> _ABOUT THIS TASK_:
Return only the lines of the listing below that run from the line with "We ran r²SCAN on PdCu₃Al₂" through the line with "We ran r2SCAN+rVV10", both ends included, exactly as written.

> _DATA UNDER STUDY_:
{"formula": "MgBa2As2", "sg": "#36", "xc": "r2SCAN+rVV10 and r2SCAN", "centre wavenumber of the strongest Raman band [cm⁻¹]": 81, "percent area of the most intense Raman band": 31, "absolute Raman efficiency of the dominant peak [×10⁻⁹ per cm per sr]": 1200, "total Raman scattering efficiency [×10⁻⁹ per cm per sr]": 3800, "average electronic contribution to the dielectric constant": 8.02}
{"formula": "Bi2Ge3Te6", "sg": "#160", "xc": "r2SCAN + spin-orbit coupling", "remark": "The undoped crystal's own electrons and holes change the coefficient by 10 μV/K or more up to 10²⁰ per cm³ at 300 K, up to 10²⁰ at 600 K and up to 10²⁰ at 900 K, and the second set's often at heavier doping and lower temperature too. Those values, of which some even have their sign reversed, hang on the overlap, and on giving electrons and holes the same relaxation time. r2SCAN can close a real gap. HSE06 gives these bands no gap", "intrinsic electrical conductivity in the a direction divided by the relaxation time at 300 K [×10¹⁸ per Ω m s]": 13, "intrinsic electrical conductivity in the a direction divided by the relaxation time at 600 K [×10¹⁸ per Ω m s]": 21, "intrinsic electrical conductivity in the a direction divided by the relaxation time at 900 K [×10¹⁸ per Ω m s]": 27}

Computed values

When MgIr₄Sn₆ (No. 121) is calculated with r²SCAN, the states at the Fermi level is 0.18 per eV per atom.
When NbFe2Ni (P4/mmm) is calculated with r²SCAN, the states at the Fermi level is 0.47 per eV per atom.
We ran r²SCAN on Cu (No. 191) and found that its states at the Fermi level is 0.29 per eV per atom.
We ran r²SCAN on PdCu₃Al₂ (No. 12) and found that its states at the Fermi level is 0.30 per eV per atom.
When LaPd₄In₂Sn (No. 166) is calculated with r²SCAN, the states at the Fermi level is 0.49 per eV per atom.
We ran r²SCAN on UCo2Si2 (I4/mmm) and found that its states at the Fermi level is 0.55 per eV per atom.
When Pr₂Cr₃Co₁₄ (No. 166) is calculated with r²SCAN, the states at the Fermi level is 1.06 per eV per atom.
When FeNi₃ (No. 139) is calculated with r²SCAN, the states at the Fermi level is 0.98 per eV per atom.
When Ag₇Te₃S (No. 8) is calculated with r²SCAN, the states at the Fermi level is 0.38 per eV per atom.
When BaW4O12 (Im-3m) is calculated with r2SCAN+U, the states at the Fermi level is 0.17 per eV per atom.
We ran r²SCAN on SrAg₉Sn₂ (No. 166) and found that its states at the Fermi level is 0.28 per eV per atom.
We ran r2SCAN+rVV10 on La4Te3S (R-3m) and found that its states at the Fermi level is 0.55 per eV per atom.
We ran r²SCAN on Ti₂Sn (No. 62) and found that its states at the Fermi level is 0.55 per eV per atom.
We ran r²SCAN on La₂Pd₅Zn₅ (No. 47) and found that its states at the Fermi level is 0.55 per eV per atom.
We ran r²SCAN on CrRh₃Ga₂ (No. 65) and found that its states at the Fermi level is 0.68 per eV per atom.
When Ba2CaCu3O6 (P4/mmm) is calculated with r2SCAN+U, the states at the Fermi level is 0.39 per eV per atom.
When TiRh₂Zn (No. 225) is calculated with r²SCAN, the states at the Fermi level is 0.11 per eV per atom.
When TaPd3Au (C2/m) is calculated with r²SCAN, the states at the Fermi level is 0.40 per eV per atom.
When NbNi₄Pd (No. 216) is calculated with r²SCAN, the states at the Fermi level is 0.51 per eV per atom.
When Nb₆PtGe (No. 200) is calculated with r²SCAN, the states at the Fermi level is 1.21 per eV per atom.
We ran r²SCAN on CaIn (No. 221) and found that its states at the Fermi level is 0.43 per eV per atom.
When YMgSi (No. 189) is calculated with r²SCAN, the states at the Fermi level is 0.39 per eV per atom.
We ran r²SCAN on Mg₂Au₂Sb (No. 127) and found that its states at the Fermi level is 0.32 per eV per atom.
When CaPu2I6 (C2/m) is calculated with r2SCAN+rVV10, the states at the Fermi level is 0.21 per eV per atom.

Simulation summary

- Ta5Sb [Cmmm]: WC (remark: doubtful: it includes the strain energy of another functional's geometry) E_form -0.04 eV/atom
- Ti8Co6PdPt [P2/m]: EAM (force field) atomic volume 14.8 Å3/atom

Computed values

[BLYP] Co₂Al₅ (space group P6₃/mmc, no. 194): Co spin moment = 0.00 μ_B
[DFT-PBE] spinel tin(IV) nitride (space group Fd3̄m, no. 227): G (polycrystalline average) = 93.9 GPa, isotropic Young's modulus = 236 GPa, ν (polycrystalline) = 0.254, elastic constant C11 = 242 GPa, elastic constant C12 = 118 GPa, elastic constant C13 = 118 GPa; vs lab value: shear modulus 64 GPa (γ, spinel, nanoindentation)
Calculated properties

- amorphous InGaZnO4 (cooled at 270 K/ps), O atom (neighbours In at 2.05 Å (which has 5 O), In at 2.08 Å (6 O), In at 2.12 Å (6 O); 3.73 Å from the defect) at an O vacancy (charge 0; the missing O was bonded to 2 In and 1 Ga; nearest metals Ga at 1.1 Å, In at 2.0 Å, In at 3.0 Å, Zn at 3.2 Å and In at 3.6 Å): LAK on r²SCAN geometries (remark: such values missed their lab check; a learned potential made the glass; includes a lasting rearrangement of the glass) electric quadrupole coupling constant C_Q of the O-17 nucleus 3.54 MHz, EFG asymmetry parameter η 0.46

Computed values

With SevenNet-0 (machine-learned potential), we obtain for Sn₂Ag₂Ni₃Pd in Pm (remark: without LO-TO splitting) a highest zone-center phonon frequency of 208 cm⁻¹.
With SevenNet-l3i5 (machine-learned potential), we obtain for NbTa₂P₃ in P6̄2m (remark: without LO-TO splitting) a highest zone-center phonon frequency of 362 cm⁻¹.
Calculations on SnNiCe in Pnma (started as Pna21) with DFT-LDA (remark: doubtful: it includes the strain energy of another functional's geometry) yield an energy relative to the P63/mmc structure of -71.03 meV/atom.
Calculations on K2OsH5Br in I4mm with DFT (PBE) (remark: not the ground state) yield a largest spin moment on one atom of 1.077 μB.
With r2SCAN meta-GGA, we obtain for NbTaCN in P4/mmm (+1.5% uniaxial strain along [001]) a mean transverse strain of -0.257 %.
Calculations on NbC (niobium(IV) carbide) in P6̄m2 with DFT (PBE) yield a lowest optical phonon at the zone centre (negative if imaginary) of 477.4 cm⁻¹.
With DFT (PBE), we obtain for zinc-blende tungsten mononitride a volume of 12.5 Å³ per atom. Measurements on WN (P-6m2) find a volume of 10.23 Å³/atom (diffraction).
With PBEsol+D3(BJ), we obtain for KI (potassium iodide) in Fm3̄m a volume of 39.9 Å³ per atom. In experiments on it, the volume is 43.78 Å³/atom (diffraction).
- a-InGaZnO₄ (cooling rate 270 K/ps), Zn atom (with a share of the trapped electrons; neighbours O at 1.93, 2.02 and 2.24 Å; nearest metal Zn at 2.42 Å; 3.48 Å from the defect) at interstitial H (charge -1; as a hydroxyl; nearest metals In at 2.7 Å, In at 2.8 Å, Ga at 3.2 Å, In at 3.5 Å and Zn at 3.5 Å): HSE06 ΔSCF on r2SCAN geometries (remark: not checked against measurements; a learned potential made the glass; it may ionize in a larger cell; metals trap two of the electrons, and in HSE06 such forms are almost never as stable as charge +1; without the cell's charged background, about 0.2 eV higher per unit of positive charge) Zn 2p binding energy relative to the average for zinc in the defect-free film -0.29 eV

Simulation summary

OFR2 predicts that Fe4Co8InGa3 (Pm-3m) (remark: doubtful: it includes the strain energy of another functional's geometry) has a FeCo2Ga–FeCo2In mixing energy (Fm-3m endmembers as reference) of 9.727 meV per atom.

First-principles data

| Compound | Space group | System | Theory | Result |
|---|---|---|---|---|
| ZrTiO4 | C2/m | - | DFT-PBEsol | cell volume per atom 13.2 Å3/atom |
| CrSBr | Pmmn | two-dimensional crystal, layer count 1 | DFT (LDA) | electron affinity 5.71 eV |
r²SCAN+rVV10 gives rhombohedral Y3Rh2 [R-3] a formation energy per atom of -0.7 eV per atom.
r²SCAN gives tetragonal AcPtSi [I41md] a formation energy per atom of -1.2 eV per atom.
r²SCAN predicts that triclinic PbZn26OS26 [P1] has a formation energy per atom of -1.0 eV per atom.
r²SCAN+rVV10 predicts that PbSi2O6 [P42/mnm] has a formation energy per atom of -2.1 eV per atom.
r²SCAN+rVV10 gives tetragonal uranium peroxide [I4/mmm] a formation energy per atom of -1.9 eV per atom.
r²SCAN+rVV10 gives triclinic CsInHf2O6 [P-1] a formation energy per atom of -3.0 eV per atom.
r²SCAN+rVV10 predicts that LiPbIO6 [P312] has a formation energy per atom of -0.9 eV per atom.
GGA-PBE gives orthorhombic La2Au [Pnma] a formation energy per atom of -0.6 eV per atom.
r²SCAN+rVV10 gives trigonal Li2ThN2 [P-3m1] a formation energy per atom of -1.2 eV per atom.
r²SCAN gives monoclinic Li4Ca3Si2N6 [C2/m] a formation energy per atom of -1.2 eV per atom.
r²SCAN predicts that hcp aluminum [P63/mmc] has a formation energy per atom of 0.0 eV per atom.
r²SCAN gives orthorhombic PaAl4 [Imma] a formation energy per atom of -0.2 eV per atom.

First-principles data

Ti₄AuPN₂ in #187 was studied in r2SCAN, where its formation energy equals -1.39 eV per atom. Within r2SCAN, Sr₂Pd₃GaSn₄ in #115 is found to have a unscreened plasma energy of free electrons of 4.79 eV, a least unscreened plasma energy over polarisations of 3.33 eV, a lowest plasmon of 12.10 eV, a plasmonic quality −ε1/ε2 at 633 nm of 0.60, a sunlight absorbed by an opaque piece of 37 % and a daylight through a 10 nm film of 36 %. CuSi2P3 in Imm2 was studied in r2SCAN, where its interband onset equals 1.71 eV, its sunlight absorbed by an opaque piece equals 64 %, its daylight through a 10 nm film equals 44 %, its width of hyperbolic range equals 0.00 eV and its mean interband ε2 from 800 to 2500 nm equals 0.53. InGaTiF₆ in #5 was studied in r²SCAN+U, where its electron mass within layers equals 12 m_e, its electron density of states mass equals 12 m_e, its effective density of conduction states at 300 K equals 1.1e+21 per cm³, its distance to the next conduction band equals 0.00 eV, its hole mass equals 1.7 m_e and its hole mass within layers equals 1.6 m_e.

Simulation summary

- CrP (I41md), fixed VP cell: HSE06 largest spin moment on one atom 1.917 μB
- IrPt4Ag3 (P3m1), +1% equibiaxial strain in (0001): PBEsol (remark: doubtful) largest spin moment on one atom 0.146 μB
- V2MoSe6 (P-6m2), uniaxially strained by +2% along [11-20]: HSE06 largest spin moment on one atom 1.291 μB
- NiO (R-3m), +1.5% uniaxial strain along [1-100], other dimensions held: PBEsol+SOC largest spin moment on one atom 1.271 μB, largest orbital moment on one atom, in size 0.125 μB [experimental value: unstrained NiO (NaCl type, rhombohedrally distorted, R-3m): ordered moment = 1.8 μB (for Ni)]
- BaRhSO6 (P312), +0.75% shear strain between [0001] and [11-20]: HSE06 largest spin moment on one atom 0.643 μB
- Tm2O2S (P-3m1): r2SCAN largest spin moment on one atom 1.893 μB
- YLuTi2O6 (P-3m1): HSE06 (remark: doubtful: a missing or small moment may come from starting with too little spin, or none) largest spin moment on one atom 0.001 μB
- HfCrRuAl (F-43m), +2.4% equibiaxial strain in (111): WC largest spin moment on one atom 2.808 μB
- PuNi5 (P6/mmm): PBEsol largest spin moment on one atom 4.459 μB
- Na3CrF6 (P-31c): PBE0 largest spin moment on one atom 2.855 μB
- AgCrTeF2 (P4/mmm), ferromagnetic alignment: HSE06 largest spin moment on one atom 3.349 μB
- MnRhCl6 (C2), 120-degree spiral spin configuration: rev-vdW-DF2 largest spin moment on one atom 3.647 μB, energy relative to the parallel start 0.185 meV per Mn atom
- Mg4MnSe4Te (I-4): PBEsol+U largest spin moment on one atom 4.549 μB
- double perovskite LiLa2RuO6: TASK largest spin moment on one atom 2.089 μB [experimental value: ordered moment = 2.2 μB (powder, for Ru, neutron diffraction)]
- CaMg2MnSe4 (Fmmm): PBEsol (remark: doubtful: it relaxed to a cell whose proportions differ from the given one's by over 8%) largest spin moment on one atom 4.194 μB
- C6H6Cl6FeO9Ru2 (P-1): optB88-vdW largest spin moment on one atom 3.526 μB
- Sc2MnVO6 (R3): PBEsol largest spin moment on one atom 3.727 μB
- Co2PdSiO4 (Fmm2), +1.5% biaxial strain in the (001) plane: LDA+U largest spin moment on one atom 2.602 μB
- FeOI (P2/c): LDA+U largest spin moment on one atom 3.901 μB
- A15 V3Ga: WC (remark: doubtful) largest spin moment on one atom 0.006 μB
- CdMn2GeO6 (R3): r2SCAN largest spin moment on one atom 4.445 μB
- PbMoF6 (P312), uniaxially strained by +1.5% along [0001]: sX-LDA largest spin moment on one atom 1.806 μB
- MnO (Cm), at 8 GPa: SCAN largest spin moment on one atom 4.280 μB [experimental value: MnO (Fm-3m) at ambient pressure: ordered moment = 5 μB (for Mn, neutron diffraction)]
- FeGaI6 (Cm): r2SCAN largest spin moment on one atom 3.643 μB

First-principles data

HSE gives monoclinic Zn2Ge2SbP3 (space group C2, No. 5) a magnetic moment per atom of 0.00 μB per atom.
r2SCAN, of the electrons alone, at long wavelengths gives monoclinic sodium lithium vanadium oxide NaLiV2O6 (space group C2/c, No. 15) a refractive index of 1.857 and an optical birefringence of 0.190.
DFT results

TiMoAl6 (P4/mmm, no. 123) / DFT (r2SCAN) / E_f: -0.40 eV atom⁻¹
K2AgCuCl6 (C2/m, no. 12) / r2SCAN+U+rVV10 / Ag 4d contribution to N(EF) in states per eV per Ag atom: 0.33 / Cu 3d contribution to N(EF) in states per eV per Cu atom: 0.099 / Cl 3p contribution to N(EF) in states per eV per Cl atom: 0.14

> _COMPLETED TASK_:
We ran r²SCAN on PdCu₃Al₂ (No. 12) and found that its states at the Fermi level is 0.30 per eV per atom.
When LaPd₄In₂Sn (No. 166) is calculated with r²SCAN, the states at the Fermi level is 0.49 per eV per atom.
We ran r²SCAN on UCo2Si2 (I4/mmm) and found that its states at the Fermi level is 0.55 per eV per atom.
When Pr₂Cr₃Co₁₄ (No. 166) is calculated with r²SCAN, the states at the Fermi level is 1.06 per eV per atom.
When FeNi₃ (No. 139) is calculated with r²SCAN, the states at the Fermi level is 0.98 per eV per atom.
When Ag₇Te₃S (No. 8) is calculated with r²SCAN, the states at the Fermi level is 0.38 per eV per atom.
When BaW4O12 (Im-3m) is calculated with r2SCAN+U, the states at the Fermi level is 0.17 per eV per atom.
We ran r²SCAN on SrAg₉Sn₂ (No. 166) and found that its states at the Fermi level is 0.28 per eV per atom.
We ran r2SCAN+rVV10 on La4Te3S (R-3m) and found that its states at the Fermi level is 0.55 per eV per atom.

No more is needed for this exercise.